Update: The Tiniest Revolution
Last time I visited this topic, I was beginning to pour tea for myself. We’ll recall that this sent my host sister, Sevinj, into fits and I had to assure her that pouring tea was something of which I was capable.
Something to note, however, is that this is a change not only from the norm, but also from how people like it here. While they might not necessarily know how it is elsewhere, many Azerbaijani women actually like how their life works here. I’d say that’s probably true for the majority of women. Even though I want to see more women taking control of their lives, improving their educational opportunities and other things, many women are much more comfortable doing their housework and facilitating family life. Even the Azerbaijani women we work with for language classes and other stuff with the Peace Corps, despite their seemingly Westernized attitudes and clothes and personalities, often prefer the home life of the typical Azerbaijani woman. It will be interesting over the next few years to see how this changes, if at all, due to more exposure to western ideas and values.
So far, things have vacillated between improvements and detractions in this tiniest of revolutions. I’ve gotten to the point where my host mom doesn’t yell at me when I do the breakfast for myself (it’s not difficult–tea, coffee, bread, cheese, butter…sometimes some fruit). Before, she told me that I had to wake her up when I got up so that she could do it for me, but we’ve moved beyond that now.

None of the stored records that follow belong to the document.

A fitted model's guesses

[ML-r²SCAN+rVV10] ditungsten carbide (101) (ζ-Fe2N type) with a Cu₃Au(111) overlayer (remark: this method failed a lab check): work of separation = 3.22 J/m²
[ML-DFT (r2SCAN)] TaReSn₂(202̄3) surface (P6̄m2): surface energy = 1.20 J/m2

Crystal; Symmetry; System; Functional; Ionization energy [eV]
HgMg2OSe2(010) slab; Cc; -; ML-r²SCAN+rVV10; 6.01
LuInS2; R-3m; (0001) surface; ML-r²SCAN+rVV10; 4.72
strontium zinc niobium oxide (Sr3ZnNb2O9); P-3m1; (01-12) slab; ML-r2SCAN; 5.86
CaMg3(CO3)4; R-3; (21-34) surface; ML-PBEsol; 6.40
BaSr2Si3O9(001) slab; P-1; -; ML-r2SCAN; 5.59
GdAl3Si2O10(100) slab; F-43m; -; ML-r2SCAN; 6.77
InAgBr2Cl2; Cmmm; (100) surface; ML-r2SCAN; 6.62
MnTeCl2(012) slab; Fddd; -; ML-r²SCAN+rVV10; 5.84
BaMgBe₂(BO₃)₂F₂ (P3̄) by ML-r2SCAN shifted to the HSE06 gap => refractive index at 589 nm 1.65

It was difficult because I didn’t want to wake her up, since she had to get up earlier for my brother and sister who have to go to school a lot earlier than I do (their school is far away).
However, I still don’t get free reign over the tea pot. If anyone is around (mom usually is), I’m being told to sit down and wait. And Sevinj still freaks out and runs for the neighbor-lady when I want to do it myself. She’ll probably make a great housewife for some lucky Azerbaijani man.
Living in Sumqayit, however, means that I’m living with a family that is probably slightly more “liberal” than your typical Azerbaijani family. Once we move out to the regions, to our permanent sites, things most certainly will change.